While calling the proposed model a hybrid may be a misnomer, it is a
useful paradigm for moving forward in the development of liquid regional
energy markets. The key to any hybrid is the recognition that there are
two distinct problems that must be solved and that the handling of congestion
– the congestion management system (CMS) – is at the core of the interface
between these two problems.

The CMS

The purpose of the hybrid proposal is to develop a market for transmission
capacity that will foster liquid, competitive wholesale and retail markets
and provide locational pricing signals for efficient expansion of the
grid. It represents a flow-based congestion management system (CMS) –
Real Flow – that establishes a market for physical transmission property
rights (PTRs) and that internalizes the physics of the electric grid into
market design. The hybrid CMS is additionally designed to permit use of
the existing control area infrastructure in loose pools and to institute
a Regional Transmission Organization (RTO) that will coordinate the reliable
operation of the grid, but play a minimal role in market operations. The
hybrid CMS can also be scaled to operate seamlessly in multiple RTOs across
the Eastern Interconnection.

The premise of the hybrid CMS is that congestion can be managed, preemptively,
in forward markets without RTO intervention. This is accomplished by selecting
a set of commercially significant flowgates (CSFs), whose capacities market
participants purchase and trade in the form of physical transmission rights
(PTRs). Participants trading energy purchase PTRs based on the flow impacts
of their transactions on the CSFs to hedge congestion risk. This aligns
market activity with the physics of the grid. Market participants are
required to submit balanced schedules a day ahead of their use. Changes
are permitted until the close of the hourly market, as long as the changes
have the required physical transmission rights and therefore create no
additional congestion. This market design ensures that, in the absence
of unforeseen system outages, congestion will be managed in advance by
market participants themselves, hence the concept of preemptive congestion
management.

Real Flow permits commercial entities to operate exchanges for energy,
transmission and ancillary services where market participants will trade.
The commercial transactions of the forward market operate independent
of the RTO except in so much as the RTO can make additional PTRs available
to the market. The forward market for electricity takes on the characteristics
of all other forward commodity markets. The product is traded in a financial
transaction that at all times is potentially deliverable (i.e., the participants
in the transaction have the ability to close the transaction with all
three components firmly committed: the source, the transmission path,
and the sink). At the same time, prior to the day-ahead scheduling requirement,
these same elements – generation, transmission and demand – may be traded
independently.

Trading and Market Rules

The key elements of the hybrid market structure are, as stated above,
the rules and realities of passing from the forward market, with its acknowledged
simplifications, to a real-time operating mechanism that can assure delivery
to end users. To satisfy these conditions requires, initially, a set of
trading and market rules proposed with the following conditions.
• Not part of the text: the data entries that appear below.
Calculated properties

* Sc2VAsO8 (I-4), uniaxial strain ε = +2% along [001]: DFT (PBEsol) elastic strain energy 2.066 meV per atom, σ (uniaxial, tension positive) 3.451 GPa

First-principles data

We ran HISS on O vacancy with added N near the amorphous SiO2/amorphous InGaZnO4 interface (at a depth of 0.3 Å in amorphous SiO2 from interface 1) (remark: one site in one model; shallow levels aren't counted; the passivant doesn't stay bonded at the defect; a nearby site is lower; a lower state of another sort isn't counted; includes a wider rearrangement of the stack; its depth differs with its charge) and found that its stable charge with the Fermi level at the VBM of amorphous InGaZnO4 is 4 e and its stable charge with the Fermi level at the CBM of amorphous InGaZnO4 is -1 e.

half-Heusler TmNiSb (100) on a cubic BaSnO<sub>3</sub> (100) substrate / r²SCAN+rVV10 / W<sub>sep</sub>: 2.00 J/m2 / shortest interatomic distance across the interface: 1.90 Å / interfacial dipole: 0.503 eV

First-principles data

Q: What does r²SCAN give for V₈N(001) surface (P4₂/mnm, #136)?
A: The surface energy σ is 3.06 J/m^2.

Computed values

At the LDA level, Mg2Y3 [P4/mmm, no. 123] (pressure: 6 GPa) shows a V/N of 23.6 Å^3/atom.
At the PBEsol level, IrSi2 [C2/m, no. 12] (cell parameters taken from IrGe2) shows a N(E) within ~0.2 eV of EF of 0.335 states/eV per atom.
At the GLLB-SC level, cubic hafnium(IV) nitride [I-43d, no. 220] (uniaxial [111] strain of +2.4%) shows a direction-averaged hole mass mh (harmonic mean) of 0.623 m₀.
According to rev-vdW-DF2, ordered In0.25Ga0.75Te0.5Se0.5 [Cm, no. 8] (uniaxial [010] strain of -3%) has an elastic strain energy of 5.406 meV atom⁻¹ and a uniaxial stress (tension positive) of -1.994 GPa.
DFT results

When a two-dimensional crystal of stannous selenide (SnSe) is calculated with hybrid DFT (HSE06), the calculated band gap is 1.57 eV.
When Gd<sub>3</sub>SnC in Pm-3m, cubic is calculated with DFT-PBE (remark: doubtful), the N(E) within ~0.2 eV of E<sub>F</sub> is 0.541 states/eV per atom and the spin polarization around the Fermi energy is -11.54 %.
We ran DFT-PBE on InAu<sub>7</sub>O<sub>4</sub> in C2/m, monoclinic (+3% (100) biaxial strain) and found that its cell volume per atom is 19.6 Å^3/atom.
We ran PET-OMat-S (machine-learned potential) on NiCu<sub>4</sub> in R-3m, rhombohedral (+1.2% strain applied along the [0001] axis) and found that its cell volume per atom is 11.6 Å^3/atom.
Experiment gives GaAs (F-43m) a volume of 22.59 Å³/atom (diffraction). When ZB gallium monoarsenide is calculated with AM05, the cell volume per atom is 23.2 Å^3/atom.
When Hf<sub>3</sub>Ni<sub>2</sub>Si<sub>3</sub> in Cmcm, orthorhombic (+1.5% (001) biaxial strain) is calculated with PBE+SOC, the N(E) within ~0.4 eV of E<sub>F</sub> is 0.473 states/eV per atom.
When ScGaO<sub>3</sub> in Pnma, orthorhombic is calculated with DFT (r2SCAN), the structural energy difference relative to the C2/m form is -41.31 meV atom⁻¹.
When NiIn<sub>4</sub> in Ccce, orthorhombic (-1% (001) biaxial strain) is calculated with DFT-PBEsol, the N(E) within ~0.4 eV of E<sub>F</sub> is 0.483 states/eV per atom, the E<sub>strain</sub> is 2.038 meV atom⁻¹ and the direction-averaged in-plane stress σ<sub>ip</sub> (positive for tension) is -1.227 GPa.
Computed values

## gaseous Pd(Me-amd)2, Me-amd: N,N'-dimethylacetamidinato
PBE0-D3(BJ) results
Pd-L bond length (L bound through N): 2.036 Å
IAO partial charge of the central Pd atom: 0.66 e
q_Bader(Pd), central atom: 0.73 e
With MACE-MPA-0 (machine-learned potential), we obtain for a neutral indium vacancy (site 5 of 5) in In₅AlAs₆ (#156) (36-atom supercell, referenced to the pure elements) an E_form of 2.27 eV.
tetragonal ordered In0.5Ga0.25Al0.25As in P-4m2 by DFT-r2SCAN => mean atomic volume 25.5 Å³ per atom
BiSbTe3, 2D form, +1.5% biaxial strain in its plane by DFT-r2SCAN => calculated smallest direct gap 1.162 eV
monoclinic ordered AlP0.5As0.5 in Pm by GFN1-xTB (tight binding) => mean atomic volume 21.5 Å³ per atom
monoclinic ordered Hf0.25Ti0.75O2 in Pm by GFN1-xTB (tight binding) (remark: doubtful: it relaxed to a cell whose proportions differ from the given one's by over 8%) => hole effective mass m_h* harmonically averaged over directions 1.487 mₑ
## Ti4Lu2Ba6O17 in P63/mmc, No. 194
r²SCAN+U results
net moment: 0.0 μB/atom

## AlCoSi6 (02-21) surface in R-3, No. 148, spin-unpolarized
DFT-r2SCAN results
work function: 4.4 eV

## AlSr2 in C2/m, No. 12
DFT-r2SCAN results
volume: 42 Å³/atom

## ZnCuSc2 in Fm-3m, No. 225
r²SCAN+rVV10 results
volume: 18 Å³/atom

## Ti4Fe3CaO12 in R3, No. 146
r²SCAN+U results
shear modulus: 106 GPa
Young's modulus: 272 GPa

## Ta2O3Br3 in Amm2, No. 38, gap: G0W0, wavelength: 421, thickness: 500
r²SCAN with independent particles and G0W0's gap, at long wavelengths results
long-wave refractive index by independent particles: 1.88
long-wave birefringence by independent particles: 0.145

## Hg2KF5 in P21/c, No. 14, element: F
r²SCAN, harmonic results
root-mean-square displacement of F along one axis at 298 K by r2SCAN: 0.134 Å

## Na4Bi2O in P2/m
vdW-DF3-opt2 results
calculated band gap: 0.0 eV

## AlSb (aluminum antimonide)
DD-r²SCANH with spin-orbit coupling results
excess of the least direct gap over the band gap by DD-r2SCANH: 0.65 eV

## V3PN in Cmcm
DFT-PBEsol results
energy of formation: -1.1 eV/atom

## VO2F (vanadium dioxyfluoride) in Cc, No. 9
DFT-r2SCAN results
shear modulus: 42 GPa
Young's modulus: 88 GPa

## ScRh3B in Pm-3m
DFT-r2SCAN results
bulk modulus: 214 GPa

## IrRhO4 (130) surface in Cmmm, No. 65
DFT-r2SCAN results
surface energy: 1.9 J/m2

## MoMgF6 in R-3, No. 148
r²SCAN+U+rVV10 results
bulk modulus: 31 GPa

## Li2Ti3Pt2AuAl3 in Imm2
B3LYP results
static permittivity: 28

## B-gadolinium oxide
DFT-HSE06 results
calculated band gap: 5.3 eV
experimental value: optical gap = 5.1 eV (roughly, at an unstated temperature, by electron energy-loss spectroscopy, on a thinned polycrystal)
1. non-crystalline Al$_2$O$_3$ with 7.2 surface OH groups per square nanometer, reaction MoO2Br2 → MoO2Br* + Br* at a full inhibitor layer of acetylacetone (enol) (bound by Hacac + OH* → C5H7O2* + H2O; 3.6 per nm²), less one molecule per cell,, 1.11 nm² cell: optB88-vdW//r2SCAN+rVV10 (remark: not checked against measurements; a product has no bond to the surface, and might desorb; one patch of a glass that a learned potential made; the slab has a lower form) ΔE$_{rxn}$ (separated reactants → adsorbed products) -1.27 eV
2. *CH$_3$N → *CH$_2$N + *H on the N/Ti-terminated TiN(100) facet: optB88-vdW//rev-vdW-DF2 (remark: not checked against measurements) energy change of the surface reaction, each species adsorbed on its own 0.72 eV
3. formation of MoO(HCl)NCl$_3$* from MoO(NH)Cl$_4$* on the Mo/N-terminated (001) surface of β-Mo$_2$N: RPBE//rev-vdW-DF2 (remark: this method puts whole depositions too far uphill) energy change of the surface reaction, each species adsorbed on its own 0.05 eV
4. reaction cyclo[C(C(C)(CH3))CCC(C)CHCH]* → CH3C(C)C(CC)CHCHCC* on Ru(0001): r2SCAN+rVV10//rev-vdW-DF2 (remark: not checked against measurements) energy change of the surface reaction, each species adsorbed on its own -0.28 eV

First, the forward market closes a day ahead. The time period has been
chosen to match the general scheduling time frame of today’s operators.
At this point in time, the requirement is that all transactions that go
to delivery are scheduled and that the schedule be balanced to include
the point of injection, the point of withdrawal and the PTRs required
for delivery. The key point is that when PTR purchases are required there
is no anticipated congestion in the schedules that are handed to the operator
at this time.

Second, the adjustment market occurs between the time of closure of the
forward market and the real-time operating period. During the adjustment
market period the schedules submitted may be modified (and new schedules
added) as long as there is no change in anticipated (based on PTRs) congestion.
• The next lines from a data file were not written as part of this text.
DFT results

hexagonal La2O3 (P-3m1, trigonal), Ti substitutional on La (Ti_La) by r²SCAN (remark: the spin is unsure) → local moment on the Ti atom (charge -2, in its PAW sphere) 0.84 μB, local moment on the Ti atom (charge -4, in its PAW sphere) 0.32 μB
ZrO2 (Pca2_1, orthorhombic), Ti interstitial (Ti_i) by r²SCAN (remark: the spin is unsure; a lower state may be missing) → local moment on the Ti atom (charge +2, in its PAW sphere) 1.18 μB, local moment on the Ti atom (charge +1, in its PAW sphere) 0.62 μB
yttrium aluminum garnet (Y3Al5O12), Ti interstitial (Ti_i) by r²SCAN (remark: the spin is unsure; a lower state may be missing) → local moment on the Ti atom (charge +2, in its PAW sphere) 1.48 μB, local moment on the Ti atom (charge +1, in its PAW sphere) 1.71 μB, local moment on the Ti atom (charge 0, in its PAW sphere) 1.62 μB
Computed values

## HBr/m-ZrO2(-111) at a coverage of 5.3 HBr per nm², starting from the clean surface, 1.33 nm^2 surface supercell
rev-vdW-DF2//r²SCAN+rVV10 results
remark: a rebuilt layer, which a real surface needn't reach
change in vacuum level on surface modification, aligned to the potential in the slab interior: 1.07 eV

## a rearranged form of bare β-Si3N4(0001), after replacing 2 N by 3 O at 1.3 places per nm², 1.50 nm² cell
RPBE//r²SCAN+rVV10 results
remark: a rebuilt layer, which a real surface needn't reach
change in vacuum level on surface modification, aligned to the potential in the slab interior: 0.08 eV

## HF-dosed SiO2 (101) surface (α-cristobalite, initially 4.9 ≡Si-OH per nm², all single silanols) after adsorption of 3.7 HF per nm², 1.63 nm^2 surface supercell
RPBE//r²SCAN+rVV10 results
change in vacuum level on surface modification, aligned to the potential in the slab interior: 0.55 eV

## initially clean (0001) facet of α-phase Al2O3 with HCl adsorbed to a surface density of 7.3 × 10¹⁴ molecules/cm², 1.37 nm^2 surface supercell
r²SCAN+rVV10 results
remark: a rebuilt layer, which a real surface needn't reach
change in vacuum level on surface modification, aligned to the potential in the slab interior: 2.50 eV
We ran DFT (PBEsol) on Cu3Au-type VIr₃ (in the TaIr₃ lattice) and found that its single-crystal elastic constant C44 is 225.1 GPa, its ν (Hill average) is 0.198, its polycrystalline P-wave velocity is 5.300 km/s, its polycrystalline shear wave velocity is 3.252 km/s and its Debye temperature from elastic constants is 436.9 K.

Calculated properties

crystal, space group, method, direct absorption onset at α = 1 μm⁻¹ [eV], theoretical absorption edge offset above E_g [eV], direct absorption onset at α = 10 μm⁻¹ [eV], optical absorption coefficient for vertical transitions at a wavelength of 589 nm [per μm], theoretical maximum power conversion efficiency of a 0.5 μm thick solar cell from direct absorption [%]
CaAg2PdF6, C2/m, r2SCAN shifted to the HSE06 gap, 3.38, 0.01, 4.00, 0.00, 1.8
LaCu2CmO4, "P-3m1, No. 164", r2SCAN shifted to the HSE06 gap, 3.88, 0.08, 4.20, 0.00, 0.1
BaSrSiSe4, "P21/m, No. 11", r2SCAN+rVV10 shifted to the HSE06 gap, 3.43, 0.26, 4.08, 0.00, 1.3
C7H8Br3N, P21/c, r2SCAN+rVV10 shifted to the HSE06 gap, 3.45, 0.06, 3.54, 0.00, 1.5
NaBiH2F8, "P-1, No. 2", r2SCAN+rVV10 shifted to the HSE06 gap, 5.17, 0.05, 5.59, 0.00, 0.0
Rb2TlCaBr5, "P4/mmm, No. 123", r2SCAN+rVV10 shifted to the HSE06 gap, 4.22, 0.02, 4.64, 0.00, 0.0
C13H12HgN8, P-1, r2SCAN+rVV10 shifted to the HSE06 gap, 2.83, 0.04, 3.30, 0.00, 6.4
ordered Cs0.25Rb0.75Cl, "Cmmm, No. 65", r2SCAN+rVV10 shifted to the HSE06 gap, 6.30, 0.04, 7.08, 0.00, 0.0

Third, the real-time operating window begins at some point prior to the
hour in which the energy is to be delivered. This may be as much as an
hour and as little as five minutes prior to the hour. During this time
period the operator is in full control of the system and uses voluntary
incremental and decremental bids (incs. and decs.) for both the supply
(generation) and demand (consumers) as a means of balancing the system
in real time. The system operator uses the rules of locational-based marginal
pricing to operate the system, minimizing the total cost of real-time
operations, using the inc and dec bids, while assuring that the schedules
submitted are delivered. The operator calculates and reports an LMP for
every monitored node in the system.

These data are then used in calculating imbalance charges. It is critical
to note that any congestion that arises due to unanticipated outages in
the system is adjusted for in real time by the operator through the cost
minimization structure described above. These costs are not, however,
charged in real time to any individual participant in the market (as is
the case with imbalances) but rather are averaged across all system users.
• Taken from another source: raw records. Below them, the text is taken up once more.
RPA@r2SCAN predicts that ordered Hf₀.₅Ti₀.₅Ir₃ (Fm3̄m) has a ΔH_mix relative to TiIr₃ (Pm3̄m) and HfIr₃ (Pm3̄m) of 1.354 meV atom⁻¹.
rSCAN predicts that Ir₉Ti₂Hf (P3̄m1) (remark: doubtful: it includes the strain energy of another functional's geometry) has a ΔH_mix relative to TiIr₃ (Pm3̄m) and HfIr₃ (Pm3̄m) of 9.291 meV atom⁻¹.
Simulation summary

Q: What does MACE-MPA-0 (machine-learned potential) give for FePdNi2 [R3m]?
A: The lowest optical phonon frequency at Γ (imaginary shown as negative) is 85.63 1/cm.

In the lab, LuTaO4 (M'-type fergusonite, P2/a, P2/c) shows an electronic permittivity of 4.18 (ceramic, 300 K, infrared reflectivity fit).
Q: What does DFT-PBEsol give for M-type LuTaO4 [C2/c]?
A: The lowest optical phonon frequency at Γ (imaginary shown as negative) is 103.4 1/cm, the average high-frequency dielectric constant is 4.852 and the static refractive index n(0) averaged over directions is 2.203.

Q: What does PET-OMat-S (machine-learned potential) give for orthorhombic AgNiCu2Al4 [Pmmm, No. 47]?
A: The lowest optical phonon frequency at Γ (imaginary shown as negative) is 36.49 1/cm.

Q: What does PET-OMAD-S (machine-learned potential) give for NbTa5 [Cmmm]?
A: The lowest optical phonon frequency at Γ (imaginary shown as negative) is 62.56 1/cm.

In addition, after the close of the real-time operating window, imbalances
(the difference between scheduled and actual deliveries and demands) that
occurred during operations are then posted and open to trading between
potentially offsetting parties. Any trading requires that the parties
account for locational differences in both generation and demand and thus
account for the price of congestion in their transaction. Any residual
imbalances are charged (or paid) by the RTO at the LMP in effect at the
time of the transaction.

The benefits of the hybrid as described above are obvious: the assurance
of a liquid forward market and locationally specific real-time operations.
The disadvantage is that there is some minimal uplift associated with
the requirement that transmission, once scheduled with PTRs, is financially
firm regardless of any emergency changes in the transmission system.

Conclusion

In summary, the electric power industry in the United States has been
moving forward along a poorly lit path. Different models have been proposed
and implemented. Each has had strengths and weaknesses but neither has
been perfect under all circumstances. The U.S. model of “allowing a thousand
flowers to bloom” has clearly allowed options to emerge, but the time
has come to try to find a model that is, at minimum, a logical transition
and at best an end game for the market structure of what is arguably the
key infrastructure industry in the United States today. The hybrid model
discussed here begins to lay the foundation for the development of both
a liquid forward market and a stable delivery system.

Footnotes

1 The structure of the California market would be an imperfect example
(and one presently being corrected) of this first position, while the
Pennsylvania New Jersey Maryland (PJM) tight power pool that has evolved
into an Independent System Operator structure would be an example of the
second position.

2 The first category is associated with the interests of independent
power producers and marketers (the non-incumbents in the industry). Richard
Tabors, of Tabors Caramanis & Associates, and MIT are associated with
these alternatives. The second category is associated with the interests
of the operators of the power system and the remaining vertically integrated
utilities (the incumbents in the industry). Professor William Hogan of
LECG/Navigant and Harvard University is associated with the latter.

3 This CMS creates a commercial model based on an approximation of the
physical transmission system. This proposed hybrid is based on the work
of a breadth of individuals and group. The initial concepts of a flow-based
congestion control system was called “flow-bat” and introduced by Paul
Barber of Citizens Energy Corporation. The current discussion was initiated
by the work of Ed Cazalet and his colleagues at the Automated Power Exchange
(APX), a California-based commercial power exchange software corporation.

5 A flowgate represents a point (or coordinated multiple points) of physical
connection within the power system that represent both a monitoring point
and a point of potential congestion in the system. A Commercially Significant
Flowgate is being defined as a flowgate that, when constrained, has price
differentials on the two sides that are of sufficient magnitude to alter
the economics of commercial transactions. The precise definition will
be required for each region that adopts this methodology.

6 This practice of averaging and charging to all customers is referred
to as an “uplift” based on the vocabulary developed in the U.K., or as
“socialization” of costs in some literature in the U.S.